Figure 2 Pascals Law
In thermodynamics, a control volume was defined as a fixed region in space where one studies
the masses and energies crossing the boundaries of the region. This concept of a control volume
is also very useful in analyzing fluid flow problems. The boundary of a control volume for fluid
flow is usually taken as the physical boundary of the part through which the flow is occurring.
The control volume concept is used in fluid dynamics applications, utilizing the continuity,
momentum, and energy principles mentioned at the beginning of this chapter. Once the control
volume and its boundary are established, the various forms of energy crossing the boundary with
the fluid can be dealt with in equation form to solve the fluid problem. Since fluid flow
problems usually treat a fluid crossing the boundaries of a control volume, the control volume
approach is referred to as an "open" system analysis, which is similar to the concepts studied in
thermodynamics. There are special cases in the nuclear field where fluid does not cross the
control boundary. Such cases are studied utilizing the "closed" system approach.

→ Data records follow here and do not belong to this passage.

Crystal record: Ba2ZnAuSn2 (P-6m2)

This crystal was modelled from Ba2MgAuSn2 (P-6m2) by replacing Mg by Zn.

How was it computed?
r2SCAN: meta-GGA DFT (our DFT code), gave the structure
PBEsol: plane-wave DFT (our DFT code), relaxed for itself

Computing times, on virtual CPUs of a shared AMD EPYC server
Method | k-points | One run
r2SCAN (our DFT code) | 9×9×4 | 1.9 min on 1 CPU
PBEsol (our DFT code) | 9×9×4 | 70 s on 1 CPU
TPSS (VASP) | 9×9×4 | not given
TM (VASP) | 9×9×4 | not given
HSE06 (our DFT code) | 7×7×3 | 66 s on 4 CPUs
One run is the wall time to compute the 6-atom cell from scratch, at fixed geometry with those k-points, plus any analysis of its bands, orbitals and charges, which differs between methods.

The plasma energy is the unscreened one, from the bands' slopes on the Fermi surface, which was sampled on a fine grid of its own, and not on the k-mesh. It is not the plasmon's energy, which is shifted by transitions between bands. Among metals that have been measured, Drude fits to optical data mostly come within 10% of such values for simple and noble metals. They are up to about 40% lower for transition metals and their compounds, and lower still for strongly correlated ones. The mean over directions is a root mean square, and can be far from the value in any one direction: here the values in the basal plane and along c differ by a factor of up to 7.4. In so anisotropic a metal, the value for the direction that conducts least is rough, and can be off twofold or more. Spin-orbit coupling can matter with Au: in tests on metals with 5d elements, it lowered the plasma energy by 5% typically and 17% at most. The resistivity is only the part that phonons cause in a perfect, ordered crystal, by the Boltzmann equation with harmonic phonons and no thermal expansion. In tests, half of 74 compounds measured 1.1 to 2 times r2SCAN's value, or 1.2 to 2.1 times PBEsol's, in part from their defects. A quarter measured more, carbides often several times as much, and a few about a third less than was computed. Spin-orbit coupling is left out, and can matter with Au: in tests with Ta, W, Re, Ir and Pt, leaving it out put the resistivity 4 to 36% low. The mean over directions is the inverse of the mean conductivity, and is near a polycrystal's value.

Where are the atoms?
The crystal is hexagonal (P-6m2). Its primitive cell in extended XYZ format, in Å:
6
Lattice="4.6936 0 0 -2.3468 4.0648 0 0 0 10.0928" pbc="T T T"
Zn 0 2.71 0
Sn 0 2.71 5.046
Sn 2.347 1.355 0
Ba 0 0 2.588
Ba 0 0 7.505
Au 2.347 1.355 5.046

What does the calculation predict?
Property | Method and value
Formation energy (eV/atom) | r2SCAN gives −0.707, PBEsol gives −0.622
Volume per atom (Å³) | r2SCAN gives 32.09, PBEsol gives 30.82
Resistivity from phonons at 300 K (mean over directions), in μΩ cm | r2SCAN gives 59.0, PBEsol gives 76.7
Drude plasma energy (mean over directions), in eV | r2SCAN gives 3.05, PBEsol gives 2.94

It has no band gap in r2SCAN. It has none in HSE06 either. With denser meshes of phonons and over the Fermi surface, r2SCAN gives a resistivity from phonons at 300 K (mean over directions) of 54.1 μΩ cm.

What is known of its stability?
At 0 K, r2SCAN finds no imaginary vibration in a supercell of 108 atoms.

Crystal record: Pb3Hg2Te5 (R-3m)

Pb3Hg2Te5 was modelled from Pb3Cd2S5 (R-3m; itself made from PbS by substitution) by replacing S by Te, then replacing Cd by Hg.

Method
VASP relaxed the cell in r2SCAN, with PBE PAW potentials (Te, Hg, Pb_d), a 450 eV cutoff, Gaussian smearing of 0.1 eV. A copy was also relaxed with PBEsol (VASP) and the machine-learned potential PET-MAD-S 1.6.

Computing times, on virtual CPUs of a shared Intel Xeon server
Method | k-points | One run
r2SCAN (VASP) | 8×8×8 | 3.6 min on 16 CPUs
PBEsol (VASP) | 8×8×8 | 3.1 min on 4 CPUs
r2SCAN+rVV10 (VASP) | 8×8×8 | 11 min on 6 CPUs
TASK (VASP) | 8×8×8 | 3.2 min on 6 CPUs
PET-MAD-S 1.6 | n/a | under 1 s on 1 CPU
One run is the wall time to compute the 10-atom cell from scratch, at fixed geometry with those k-points, plus any analysis of its bands, orbitals and charges, which differs between methods.

A machine-learned potential finds that this structure, once disturbed, distorts and gains at least 48 meV per atom. The density of states is a broadened average over interpolated bands, and can be 20% or more from the value at the Fermi level itself.

Structure
The crystal is trigonal (R-3m). Its primitive cell in extended XYZ format, in Å:
10
Lattice="2.2583 3.9115 0 -2.2583 3.9115 0 0 -2.6077 18.2136" pbc="T T T"
Te 0 0 16.308
Te 0 5.215 12.947
Te 0 2.608 9.107
Te 0 0 5.267
Te 0 5.215 1.905
Hg 0 2.608 14.627
Hg 0 2.608 3.587
Pb 0 0 0
Pb 0 0 11.031
Pb 0 5.215 7.183

Properties
Property | Method and value
Formation energy (eV/atom) | r2SCAN gives −0.290, PBEsol gives −0.213, PET-MAD-S 1.6 gives −0.325
Volume per atom (Å³) | r2SCAN gives 32.18, PBEsol gives 30.76, PET-MAD-S 1.6 gives 32.38
Density of states at E_F (states/eV per atom) | r2SCAN gives 0.18, PBEsol gives 0.24

It has no band gap in r2SCAN, and the states at the Fermi level are mainly Te p.

Stability
At 0 K, PET-MAD-S 1.6 finds almost no stiffness against one strain.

Tetragonal Mg2Nb2Sc from first principles

This crystal was derived from Mg2Hf2Ti (I4/mmm) by replacing Ti by Sc, then replacing Hf by Nb.

VASP relaxed the cell in r2SCAN, with PBE PAW potentials (Mg, Sc_sv, Nb_sv), a 450 eV cutoff, Gaussian smearing of 0.1 eV. A copy was also relaxed with PBEsol (VASP) and the machine-learned potential SevenNet-0.

Computing times, on virtual CPUs of a shared Intel Xeon server
Method | k-points | One run
r2SCAN (VASP) | 11×11×11 | not given
PBEsol (VASP) | 11×11×11 | not given
SevenNet-0 | n/a | under 1 s on 1 CPU
PBEsol+DMFT (w2dynamics) | 12×12×12 | 8 min on 8 CPUs
One run is the wall time to compute the 5-atom cell from scratch, at fixed geometry with those k-points, plus any analysis of its bands, orbitals and charges, which differs between methods. DMFT's k-points and times are for primitive cells, which can have fewer atoms, and one run covers its bands and all the iterations of its loop.

The density of states is a broadened average over interpolated bands, and can be 20% or more from the value at the Fermi level itself.

Formation energy (eV/atom): r2SCAN gives 0.159, PBEsol gives 0.179, SevenNet-0 gives 0.177
Volume per atom (Å³): r2SCAN gives 19.98, PBEsol gives 19.51, SevenNet-0 gives 19.99
Density of states at E_F (states/eV per atom): r2SCAN gives 0.86, PBEsol gives 0.83
Highest phonon at Γ (cm⁻¹): PBEsol gives 249, SevenNet-0 gives 243

It has no band gap in r2SCAN, and the states at the Fermi level are mainly Nb d. With 15×15×15 k-points in place of 11×11×11, r2SCAN gives a density of states at E_F of 0.79 states/eV per atom. Dynamical mean-field theory (PBEsol+DMFT in w2dynamics; U = 3 eV and J = 0.48 eV on Nb d) describes the paramagnet at 600 K. Such results depend on U and J. The paramagnet is a Fermi liquid. It has a mass enhancement of 1.1 and no large unscreened d moment.

At 0 K, r2SCAN finds almost no stiffness against one strain. In r2SCAN it is unstable against its elements.

data_Mg2Nb2Sc
_symmetry_space_group_name_H-M 'I4/mmm'
_symmetry_Int_Tables_number 139
_cell_length_a 2.883
_cell_length_b 2.883
_cell_length_c 24.036
_cell_angle_alpha 90
_cell_angle_beta 90
_cell_angle_gamma 90
loop_
_atom_site_label
_atom_site_fract_x
_atom_site_fract_y
_atom_site_fract_z
Mg1 0 0 0.1974
Sc1 0 0 0
Nb1 0 0 0.4001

Regardless of the nature of the flow, all flow situations are found to be subject to the established
basic laws of nature that engineers have expressed in equation form. Conservation of mass and
conservation of energy are always satisfied in fluid problems, along with Newtons laws of
motion. In addition, each problem will have physical constraints, referred to mathematically as
boundary conditions, that must be satisfied before a solution to the problem will be consistent
with the physical results.